§ WHAT YOU NEED TO DO: When the string "Alexandria" occurs in a line of the records, show that line.
-----
Orthorhombic ScIn2AlN4 from first principles

The starting structure is that of InN (F-43m), with 1/4 of the In replaced by Al and 1/4 of the In replaced by Sc in one ordered arrangement.

We optimised the atoms and lattice with plane-wave r2SCAN in VASP, keeping the symmetry. We then ran the hybrid HSE06 (VASP) on the result.

Computing times, on virtual CPUs of a shared Intel Xeon server
Method | k-points | One run
r2SCAN (VASP) | 7×4×4 | 2.7 min on 1 CPU
r2SCAN+rVV10 (VASP) | 7×4×4 | 3.3 min on 1 CPU
MGGAC (VASP) | 7×4×4 | 2.5 min on 1 CPU
r2SCANh (VASP) | 4×3×3 | 82 s on 12 CPUs
HSE06 (VASP) | 4×3×3 | 2.1 min on 12 CPUs
One run is the wall time to compute the 8-atom cell from scratch, at fixed geometry with those k-points, plus any analysis of its bands, orbitals and charges, which differs between methods.

A mobility here is the drift mobility that phonons alone allow, with no impurities, defects or alloy disorder; a Hall mobility can be 0.6 to 2 times that. It is from the Boltzmann equation at the r2SCAN geometry, with bands fitted to a separate HSE06 run and spin–orbit coupling added. The phonons and couplings are PBEsol's, as the program for them takes no meta-GGA. The phonons are adjusted to match the speeds of sound and zone-centre vibrations of r2SCAN (VASP), and PBEsol's permittivity is lowered by a rule tuned to measured ones. In tests with r2SCAN the mobility was 0.7 to 1.2 times the highest measured one for the purest crystals (Si, Ge, GaAs and InP). Across 33 crystals this ratio was typically 1.3, as it was with PBEsol, and between 0.8 and 5 in four cases out of five. A change of under about 10% can be numerical. For holes, two kinds of valley lie so close in energy that HSE06's usual error could change the mobility greatly.

Property | Method and value
Band gap (eV) | r2SCAN gives 1.65, HSE06 gives 2.33
Formation energy (eV/atom) | r2SCAN gives −0.881
Volume per atom (Å³) | r2SCAN gives 13.92
Electron mobility at 300 K (mean over directions), in cm²/(V s) | r2SCAN gives 990

In r2SCAN the gap is nearly direct; the valence edge is mainly N p; the conduction edge is mainly N s and In s.

At 0 K, r2SCAN finds no imaginary vibration at the zone centre.

data_ScIn2AlN4
_symmetry_space_group_name_H-M 'Amm2'
_symmetry_Int_Tables_number 38
_cell_length_a 3.399
_cell_length_b 6.882
_cell_length_c 9.522
_cell_angle_alpha 90
_cell_angle_beta 90
_cell_angle_gamma 90
loop_
_atom_site_label
_atom_site_fract_x
_atom_site_fract_y
_atom_site_fract_z
N1 0 0.233 0.1106
N2 0.5 0 0.3813
N3 0.5 0 0.8941
Al1 0 0 0.0019
Sc1 0 0 0.5018
In1 0.5 0.2496 0.2499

Orthorhombic CoCu6Al from first principles

The starting structure is that of Cu3Al (Pmmn), with 1/2 of the Al replaced by Co in one ordered arrangement.

PBEsol: plane-wave DFT (our DFT code), gave the structure
MACE-MPA-0: machine-learned potential, relaxed for itself
rMS-RPBEl: meta-GGA DFT (VASP), at the PBEsol geometry

Computing times, on virtual CPUs of a shared AMD EPYC server
Method | k-points | One run
PBEsol (our DFT code) | 9×7×9 | 1.9 min on 1 CPU
rMS-RPBEl (VASP) | 9×7×9 | not given
r2SCAN (our DFT code) | 9×7×9 | 88 s on 2 CPUs
HSE06 (our DFT code) | 7×6×7 | 1.7 min on 8 CPUs
HSE12s (our DFT code) | 7×6×7 | 1.7 min on 8 CPUs
MACE-MPA-0 | n/a | under 1 s on 1 CPU
PBEsol+DMFT (w2dynamics) | 8×8×8 | not given
One run is the wall time to compute the 8-atom cell from scratch, at fixed geometry with those k-points, plus any analysis of its bands, orbitals and charges, which differs between methods. DMFT's k-points and times are for primitive cells, which can have fewer atoms, and one run covers its bands and all the iterations of its loop.

rMS-RPBEl is a regularised meta-GGA “made simple”, meant for molecules on metals. The density of states is a broadened average over interpolated bands, and can be 20% or more from the value at the Fermi level itself. Bulk CoCu6Al was computed with parallel spins. At its relaxed geometry under PBEsol, the lower of two antiparallel starts ends about 20 meV per magnetic atom lower, so the moment, gap and stability given are not the ground state's.

The crystal is orthorhombic (Pmm2). Its primitive cell in POSCAR format:
CoCu6Al
1.0
4.1396 0 0
0 5.074 0
0 0 4.3806
Al Co Cu
1 1 6
Direct
0.5 0.5 0.3356
0 0 0.6617
0 0.5 0.6712
0.5 0 0.3378
0 0.2458 0.1634
0 0.7542 0.1634
0.5 0.2445 0.8335
0.5 0.7555 0.8335

Property | PBEsol | MACE-MPA-0 | rMS-RPBEl
Formation energy (eV/atom) | −0.018 | −0.008 | n/a
Spin moment per atom (μB) | 0.18 | n/a | 0.22
Volume per atom (Å³) | 11.50 | 12.05 | n/a
Bulk modulus (GPa) | 165 | 138 | n/a
Density of states at E_F (states/eV per atom) | 0.68 | n/a | 0.47
Shear modulus (GPa) | 59 | 50 | n/a

It has no band gap in PBEsol. The force field EAM disagrees on the shear modulus, giving 32 GPa. Dynamical mean-field theory (PBEsol+DMFT in w2dynamics; U = 7.3 eV and J = 0.88 eV on Co d) describes the paramagnet at 600 K. Such results depend on U and J. The paramagnet is a metal whose quasiparticles are damped, so its mass enhancement is rough. It has a mass enhancement of 2.3 and unscreened d moments of up to 1.0 μB.

At 0 K, PBEsol finds no imaginary vibration at the zone centre, though r2SCAN in our DFT code finds it unstable in this magnetic order.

Trigonal MgCrO3 from first principles

The starting structure is a calculated one from the Alexandria database (agm002171696).

Method
Structure relaxed by r2SCAN in our DFT code. Relaxed separately: PBEsol (our DFT code) and the machine-learned potential MACE-MPA-0.

Computing times, on virtual CPUs of a shared AMD EPYC server
Method | k-points | One run
r2SCAN (our DFT code) | 8×8×8 | 82 s on 1 CPU
r2SCAN (VASP) | 8×8×8 | not given
PBEsol (our DFT code) | 8×8×8 | 67 s on 1 CPU
r2SCAN-L (VASP) | 8×8×8 | not given
r2SCAN (our DFT code, second run) | 8×8×8 | 66 s on 1 CPU
HSE06 (our DFT code) | 8×8×8 | 2.9 min on 12 CPUs
HSEsol (our DFT code) | 8×8×8 | 3.4 min on 12 CPUs
MACE-MPA-0 | n/a | under 1 s on 1 CPU
PBEsol+DMFT (w2dynamics) | 8×8×8 | not given
One run is the wall time to compute the 10-atom cell from scratch, at fixed geometry with those k-points, plus any analysis of its bands, orbitals and charges, which differs between methods. DMFT's k-points and times are for primitive cells, which can have fewer atoms, and one run covers its bands and all the iterations of its loop.

r2SCAN often misses the gap of magnetic compounds like this one. The density of states is a broadened average over interpolated bands, and can be 20% or more from the value at the Fermi level itself. Bulk MgCrO3 was computed with parallel spins. At its relaxed geometry under PBEsol, the lower of two antiparallel starts ends about 20 meV per magnetic atom higher, and no other order was tried.

Structure
The crystal is trigonal (R-3). Its primitive cell in extended XYZ format, in Å:
10
Lattice="-2.4881 -1.4365 -4.5561 0 2.873 -4.5561 2.4881 -1.4365 -4.5561" pbc="T T T"
O -0.647 1.509 -8.043
O 0.647 -1.509 -5.625
O 1.63 -0.194 -8.043
O -1.63 0.194 -5.625
O -0.983 -1.315 -8.043
O 0.983 1.315 -5.625
Mg 0 0 -1.934
Mg 0 0 -11.734
Cr 0 0 -4.701
Cr 0 0 -8.968

Properties
Property | Method and value
Formation energy (eV/atom) | r2SCAN gives −2.460, PBEsol gives −2.256
Spin moment per atom (μB) | r2SCAN gives 0.40, PBEsol gives 0.40
Volume per atom (Å³) | r2SCAN gives 9.77, PBEsol gives 9.70, MACE-MPA-0 gives 10.22
Bulk modulus (GPa) | PBEsol gives 175, MACE-MPA-0 gives 160
Density of states at E_F (states/eV per atom) | r2SCAN gives 0.46, PBEsol gives 0.65
Shear modulus (GPa) | PBEsol gives 77, MACE-MPA-0 gives 61

It has no band gap in r2SCAN, and the states at the Fermi level are mainly Cr d and O p. Dynamical mean-field theory (PBEsol+DMFT in w2dynamics; U = 5.7 eV and J = 0.7 eV on Cr d; a static U of 8 eV on O p) describes the paramagnet at 600 K. Such results depend on U and J, and some true Mott insulators stay metals. The paramagnet is a bad metal, in which d electrons of Cr scatter too strongly to form quasiparticles, so it has no mass enhancement. It has unscreened d moments of up to 1.9 μB.

Stability
At 0 K, PBEsol finds no imaginary vibration at the zone centre.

TiTa2Mo6 (P-31m)

The starting structure is a calculated one from the Alexandria database (agm005630914).

Method
We optimised the atoms and lattice with plane-wave r2SCAN in our DFT code, keeping the symmetry. We then ran the hybrid HSE06 (our DFT code) on the result. For comparison we relaxed it with PBEsol (our DFT code).

Computing times, on virtual CPUs of a shared AMD EPYC server
Method | k-points | One run
r2SCAN (our DFT code) | 5×5×12 | 70 s on 1 CPU
r2SCAN (VASP) | 5×5×12 | not given
PBEsol (our DFT code) | 5×5×12 | 43 s on 1 CPU
r2SCAN+SOC (our DFT code) | 5×5×12 | 84 s on 2 CPUs
HSE06 (our DFT code) | 5×5×11 | 64 s on 6 CPUs
HSE12s (our DFT code) | 5×5×11 | 52 s on 6 CPUs
One run is the wall time to compute the 9-atom cell from scratch, at fixed geometry with those k-points, plus any analysis of its bands, orbitals and charges, which differs between methods.

HSE06 tends to make a metal's bands too wide and its moments too large, so a GGA is often nearer to measurement. The density of states is a broadened average over interpolated bands, and can be 20% or more from the value at the Fermi level itself.

Structure
The crystal is trigonal (P-31m). Its primitive cell in JSON:
{"lattice_angstrom": [[7.7253, 0.0, 0.0], [-3.8627, 6.6903, 0.0], [0.0, 0.0, 2.8076]], "species": ["Ti", "Mo", "Mo", "Mo", "Mo", "Mo", "Mo", "Ta", "Ta"], "fractional": [[0.0, 0.0, 0.0], [0.3314, 0.0, 0.3457], [0.6686, 0.0, 0.6543], [0.0, 0.3314, 0.3457], [0.0, 0.6686, 0.6543], [0.6686, 0.6686, 0.3457], [0.3314, 0.3314, 0.6543], [0.3333, 0.6667, 0.0], [0.6667, 0.3333, 0.0]]}

Properties
Property | Method and value
Formation energy (eV/atom) | r2SCAN gives −0.116, PBEsol gives −0.117
Volume per atom (Å³) | r2SCAN gives 16.12, PBEsol gives 15.79
Bulk modulus (GPa) | PBEsol gives 243
Density of states at E_F (states/eV per atom) | r2SCAN gives 0.67, HSE06 gives 0.54, PBEsol gives 0.70
Shear modulus (GPa) | PBEsol gives 94
Debye temperature from elasticity (K) | PBEsol gives 381

It has no band gap in r2SCAN. It has none in HSE06 or HSE12s either.

Stability
At 0 K, PBEsol finds no imaginary vibration at the zone centre.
-----
§ TASK ANSWER:
The starting structure is a calculated one from the Alexandria database (agm002171696).
The starting structure is a calculated one from the Alexandria database (agm005630914).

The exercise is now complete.